More Reactions to Reed Biz Info Sales Plans

By Neal 

rbi-cover-lineup.jpgOne literary agent thought my characterization of Reed Business Information as “a portfolio of industry-specific information brands that are already staking out territory online” was overly charitable: “Dude, Publishers Weekly has already lost to Publishers Marketplace,” he emailed yesterday afternoon. “The PW ‘brand’ is almost irrelevant among anyone in book publishing under 50 years old.”

Michael Cader doesn’t do much original reporting,” he continues, “but his daily newsletter and multi-faceted Web offerings are much more useful to most of us in the industry than PW’s thin reported content.

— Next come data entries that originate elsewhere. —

Relaxed structures: Im-3m Na(110) on Fm-3m Pd(111)

8 cells of Na(110) on 15 of Pd(111), with [1-11] along [2-31]; the film is strained by +0.9% and −1.2% in the plane and +0.2% along its normal. The learned potential PET-MAD placed the film on the substrate, for up to three pairs of terminations. DFT then relaxed up to 6 Å on each side of the interface, with the rest of the substrate held and the rest of the film rigid, and the same atoms of each slab alone.

The interface (Na32Pd90), relaxed in r2SCAN+rVV10:
122
Lattice="-1.3779 7.1597 0 -13.7788 0 0 0 0 35.84" pbc="T T F"
Pd -12.398 0.795 6.613
Pd -9.642 0.795 6.613
Pd -6.887 0.795 6.613
Pd -4.131 0.795 6.613
Pd -1.375 0.795 6.613
Pd -13.776 3.182 6.613
Pd -11.02 3.182 6.613
Pd -8.265 3.182 6.613
Pd -5.509 3.182 6.613
Pd -2.753 3.182 6.613
Pd -12.398 5.568 6.613
Pd -9.642 5.568 6.613
Pd -6.887 5.568 6.613
Pd -4.131 5.568 6.613
Pd -1.375 5.568 6.613
Pd -13.778 1.588 8.868
Pd -11.022 1.588 8.868
Pd -8.266 1.588 8.868
Pd -5.511 1.588 8.868
Pd -2.755 1.588 8.868
Pd -12.4 3.975 8.868
Pd -9.644 3.975 8.868
Pd -6.888 3.975 8.868
Pd -4.133 3.975 8.868
Pd -1.377 3.975 8.868
Pd -13.778 6.361 8.868
Pd -11.022 6.361 8.868
Pd -8.266 6.361 8.868
Pd -5.511 6.361 8.868
Pd -2.755 6.361 8.868
Pd -11.023 0 11.096
Pd -8.267 0 11.096
Pd -5.512 0 11.096
Pd -2.756 0 11.096
Pd 0 0 11.096
Pd -12.401 2.387 11.096
Pd -9.645 2.387 11.096
Pd -6.889 2.387 11.096
Pd -4.134 2.387 11.096
Pd -1.378 2.387 11.096
Pd -13.779 4.773 11.096
Pd -11.023 4.773 11.096
Pd -8.267 4.773 11.096
Pd -5.512 4.773 11.096
Pd -2.756 4.773 11.096
Pd -12.383 0.801 13.326
Pd -9.629 0.798 13.324
Pd -6.874 0.804 13.319
Pd -4.124 0.8 13.325
Pd -1.363 0.798 13.325
Pd -13.766 3.184 13.314
Pd -11.005 3.187 13.325
Pd -8.256 3.191 13.329
Pd -5.498 3.186 13.325
Pd -2.741 3.186 13.319
Pd -12.388 5.578 13.323
Pd -9.635 5.57 13.325
Pd -6.872 5.572 13.319
Pd -4.117 5.576 13.324
Pd -1.363 5.576 13.328
Pd -8.266 1.623 15.55
Pd -2.754 1.615 15.549
Pd -12.396 4.015 15.53
Pd -1.383 3.988 15.55
Pd -8.25 6.381 15.535
Pd -13.773 1.604 15.555
Pd -11.004 1.603 15.564
Pd -5.516 1.622 15.575
Pd -9.652 4.003 15.589
Pd -6.884 4.002 15.561
Pd -4.121 4.001 15.551
Pd -13.774 6.402 15.572
Pd -11.033 6.383 15.57
Pd -5.514 6.383 15.558
Pd -2.746 6.393 15.574
Pd -8.232 0.024 17.729
Pd -12.375 2.475 17.73
Pd -5.515 0.068 17.838
Pd -2.794 0.063 17.785
Pd -4.101 2.445 17.822
Pd -1.343 2.392 17.822
Pd -6.931 2.455 17.831
Pd -13.809 4.802 17.753
Pd -8.242 4.838 17.824
Pd -5.475 4.792 17.802
Pd -2.752 4.84 17.831
Pd -13.746 0.044 17.877
Pd -11.017 0.057 17.912
Pd -9.649 2.415 17.854
Pd -11.039 4.843 17.87
Na -8.955 0.593 20.225
Na -12.567 1.569 20.23
Na -5.59 1.996 20.202
Na -2.39 3.321 20.205
Na -9.572 4.021 20.202
Na -12.971 5.364 20.235
Na -6.497 5.645 20.203
Na -3.036 6.772 20.206
Na -3.68 0.954 23.27
Na -0.576 2.734 23.333
Na -7.56 2.903 23.277
Na -4.401 4.537 23.259
Na -1.267 6.297 23.334
Na -8.251 6.496 23.297
Na -10.637 1.042 23.375
Na -11.297 4.618 23.377
Na -8.708 0.131 26.262
Na -1.819 0.131 26.262
Na -12.498 1.921 26.262
Na -5.608 1.921 26.262
Na -9.397 3.711 26.262
Na -2.508 3.711 26.262
Na -13.187 5.501 26.262
Na -6.297 5.501 26.262
Na -10.603 1.03 29.224
Na -3.713 1.03 29.224
Na -7.503 2.82 29.224
Na -0.613 2.82 29.224
Na -11.292 4.61 29.224
Na -4.402 4.61 29.224
Na -8.192 6.4 29.224
Na -1.302 6.4 29.224

The strained slab of Im-3m Na(110) alone (Na32), relaxed in r2SCAN+rVV10:
32
Lattice="-1.3779 7.1597 0 -13.7788 0 0 0 0 22.4" pbc="T T F"
Na -1.836 0.131 6.802
Na -8.702 0.152 6.845
Na -12.509 1.924 6.789
Na -5.597 1.941 6.828
Na -9.431 3.736 6.832
Na -2.498 3.738 6.799
Na -13.171 5.517 6.777
Na -6.286 5.519 6.805
Na -10.627 1.041 9.703
Na -3.723 1.037 9.691
Na -7.506 2.834 9.703
Na -0.615 2.785 9.679
Na -11.3 4.627 9.712
Na -4.397 4.614 9.682
Na -8.179 6.398 9.711
Na -1.289 6.371 9.69
Na -8.708 0.14 12.706
Na -1.819 0.14 12.706
Na -12.497 1.93 12.706
Na -5.608 1.93 12.706
Na -9.397 3.72 12.706
Na -2.508 3.72 12.706
Na -13.186 5.51 12.706
Na -6.297 5.51 12.706
Na -10.603 1.039 15.667
Na -3.713 1.039 15.667
Na -7.502 2.829 15.667
Na -0.613 2.829 15.667
Na -11.292 4.619 15.667
Na -4.402 4.619 15.667
Na -8.191 6.409 15.667
Na -1.302 6.409 15.667

Relaxed structures: InGaSe2

The amount of Sn in InGaSe2 was varied, by putting it in place of one Ga atom (site 2 of 4) in cells of 48 and 16 atoms. In each cell the atoms and the lattice relaxed.

Sn substituting for Ga (site 2 of 4) in InGaSe2 (P3m1), 8.33% Sn, spin-polarized, relaxed in r2SCAN+D3(BJ) (VASP):
{"group": "P31m", "cell": {"a": 6.768, "c": 33.088}, "sites": [["Ga", "1a", 0, 0, 0.5851], ["Ga", "2b", "1/3", "2/3", 0.5863], ["Ga", "2b", "1/3", "2/3", 0.6598], ["Ga", "3c", 0, 0.3324, 0.9117], ["Ga", "3c", 0, 0.3334, 0.4218], ["In", "1a", 0, 0, 0.0824], ["In", "1a", 0, 0, 0.1664], ["In", "2b", "1/3", "2/3", 0.0824], ["In", "2b", "1/3", "2/3", 0.1664], ["In", "3c", 0, 0.3319, 0.8328], ["In", "3c", 0, 0.3334, 0.3428], ["Se", "1a", 0, 0, 0.3027], ["Se", "1a", 0, 0, 0.4549], ["Se", "1a", 0, 0, 0.7918], ["Se", "1a", 0, 0, 0.9451], ["Se", "2b", "1/3", "2/3", 0.3027], ["Se", "2b", "1/3", "2/3", 0.4549], ["Se", "2b", "1/3", "2/3", 0.7929], ["Se", "2b", "1/3", "2/3", 0.9446], ["Se", "3c", 0, 0.3333, 0.2065], ["Se", "3c", 0, 0.3334, 0.0422], ["Se", "3c", 0, 0.3376, 0.553], ["Se", "3c", 0, 0.3771, 0.697], ["Sn", "1a", 0, 0, 0.668]]}

Sn substituting for Ga (site 2 of 4) in InGaSe2 (P3m1), 8.33% Sn, spin-polarized, relaxed in PBE+D3(BJ) (VASP):
{"group": "P31m", "cell": {"a": 6.791, "c": 32.719}, "sites": [["Ga", "1a", 0, 0, 0.5833], ["Ga", "2b", "1/3", "2/3", 0.5855], ["Ga", "2b", "1/3", "2/3", 0.6605], ["Ga", "3c", 0, 0.3319, 0.9124], ["Ga", "3c", 0, 0.3335, 0.4225], ["In", "1a", 0, 0, 0.0819], ["In", "1a", 0, 0, 0.1671], ["In", "2b", "1/3", "2/3", 0.082], ["In", "2b", "1/3", "2/3", 0.1671], ["In", "3c", 0, 0.3317, 0.8322], ["In", "3c", 0, 0.3334, 0.3423], ["Se", "1a", 0, 0, 0.3011], ["Se", "1a", 0, 0, 0.4567], ["Se", "1a", 0, 0, 0.79], ["Se", "1a", 0, 0, 0.947], ["Se", "2b", "1/3", "2/3", 0.301], ["Se", "2b", "1/3", "2/3", 0.4568], ["Se", "2b", "1/3", "2/3", 0.7912], ["Se", "2b", "1/3", "2/3", 0.9463], ["Se", "3c", 0, 0.3333, 0.2084], ["Se", "3c", 0, 0.3335, 0.0406], ["Se", "3c", 0, 0.3396, 0.5509], ["Se", "3c", 0, 0.3735, 0.6989], ["Sn", "1a", 0, 0, 0.6676]]}

Sn substituting for Ga (site 2 of 4) in InGaSe2 (P3m1), 25% Sn, relaxed in r2SCAN+D3(BJ) (VASP):
16
Lattice="-1.9256 -3.3352 -0.1127 3.8975 -0.0268 0.0533 0.4391 0.8182 33.5212" pbc="T T T"
Se 0.09 -2.022 1.41
In 2.025 -0.961 2.809
In 1.989 -1.032 5.586
Se 0.017 -2.162 6.87
Se 1.956 -1.174 10.118
In -0.016 -2.304 11.403
Ga -0.051 -2.378 14.015
Se 1.881 -1.307 15.174
Se -0.214 -2.497 18.339
Ga 1.744 -1.445 19.566
Sn 2.694 0.152 22.014
Se 0.667 -0.954 23.509
Se 2.593 0.066 26.712
In 0.621 -1.064 27.999
Ga 0.588 -1.138 30.61
Se 2.522 -0.067 31.769

Sn substituting for Ga (site 2 of 4) in InGaSe2 (P3m1), 25% Sn, relaxed in PBE+D3(BJ) (VASP):
16
Lattice="-1.9312 -3.3468 -0.1122 3.9087 -0.0268 0.0527 0.4406 0.8298 33.1275" pbc="T T T"
Se 0.087 -2.022 1.342
In 2.028 -0.956 2.765
In 1.991 -1.03 5.549
Se 0.013 -2.165 6.857
Se 1.979 -1.156 9.947
In 0.001 -2.291 11.256
Ga -0.034 -2.363 13.879
Se 1.904 -1.29 15.063
Se -0.206 -2.528 18.076
Ga 1.757 -1.473 19.329
Sn 2.693 0.127 21.766
Se 0.663 -0.986 23.283
Se 2.58 0.076 26.318
In 0.6 -1.058 27.629
Ga 0.582 -1.124 30.252
Se 2.521 -0.05 31.438

Relaxed structures: Fm-3m NiSi2(110) on Fm-3m LiI(110)

4 cells of NiSi2(110) on 3 of LiI(110), with [1-10] along [1-1-2]; the film is strained by −3.8% and −3.8% in the plane and +3.7% along its normal. The learned potential PET-MAD placed the film on the substrate, for up to three pairs of terminations. DFT then relaxed up to 6 Å on each side of the interface, with the rest of the substrate held and the rest of the film rigid, and the same atoms of each slab alone.

The slab of Fm-3m LiI(110) alone (27 I and 27 Li atoms), relaxed in r2SCAN+rVV10:
54
Lattice="4.2215 5.9701 0 -8.443 5.9701 0 0 0 30.24" pbc="T T F"
I -4.214 2.985 6.672
I 0.007 2.985 6.672
I -4.214 8.955 6.672
Li 0.002 0.009 7.1
Li -4.22 5.979 7.1
Li 0.002 5.98 7.1
Li -2.101 2.995 8.596
Li -6.322 8.965 8.596
Li -2.101 8.965 8.596
I -6.33 5.973 8.881
I -2.108 5.973 8.881
I 2.113 5.973 8.881
I -0.002 2.979 10.925
I -4.223 8.949 10.925
I -0.002 8.949 10.925
Li 0.001 0.003 11.012
Li -4.221 5.973 11.012
Li 0.001 5.973 11.012
Li -2.111 2.985 13.01
Li 2.111 2.985 13.01
I -6.332 5.97 13.01
I -2.111 5.97 13.01
I 2.111 5.97 13.01
Li -2.111 8.955 13.01
Li 0 0 15.121
I -4.221 2.985 15.121
I 0 2.985 15.121
Li -4.221 5.97 15.121
Li 0 5.97 15.121
I -4.221 8.955 15.121
Li -2.111 2.985 17.232
Li 2.111 2.985 17.232
I -6.332 5.97 17.232
I -2.111 5.97 17.232
I 2.111 5.97 17.232
Li -2.111 8.955 17.232
Li 0.001 0.005 19.23
Li -4.22 5.975 19.23
Li 0.001 5.975 19.23
I 0 2.984 19.319
I -4.222 8.954 19.319
I 0 8.954 19.319
I -6.332 5.972 21.36
I -2.111 5.972 21.36
I 2.111 5.972 21.36
Li -2.111 2.991 21.643
Li 2.111 2.991 21.643
Li -2.111 8.961 21.643
Li 0.001 0.005 23.14
Li -4.22 5.975 23.14
Li 0.001 5.975 23.14
I -0.001 2.983 23.568
I -4.223 8.954 23.568
I -0.001 8.954 23.568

All they offer now that distinguishes them are the reviews, which anyone with a few bucks could start producing tomorrow.”

(Note: Having frequently reviewed and written features for PW, my own perspective on the magazine’s content is slightly biased.)

This agent’s final assessement? “RBI may sell successfully, but whoever has to buy it will be well advised to throw out their entire on-line operation and start from scratch.” It’s not an entirely unfair assessment; as I observed Monday, compiling news is one of several services that book industry professionals clearly value, and the perspective that comes with that compilation—both implicitly and explicitly—is another. (And the observation isn’t even limited to Lunch; Shelf Awareness works this particular angle quite effectively, too.) Perhaps, in the long run, “services” might even be a better place to be than “media,” particularly when everybody’s chasing after the same publishing industry stories anyway. And that’s something that anybody thinking about buying part or all of RBI should be thinking about.

Along those lines, an independent publisher emailed me to wonder, “It generally seems like successful industry magazines run the primary conventions in the industry they write about. Makes me wonder why Reed didn’t put PW and BEA together more aggressively.”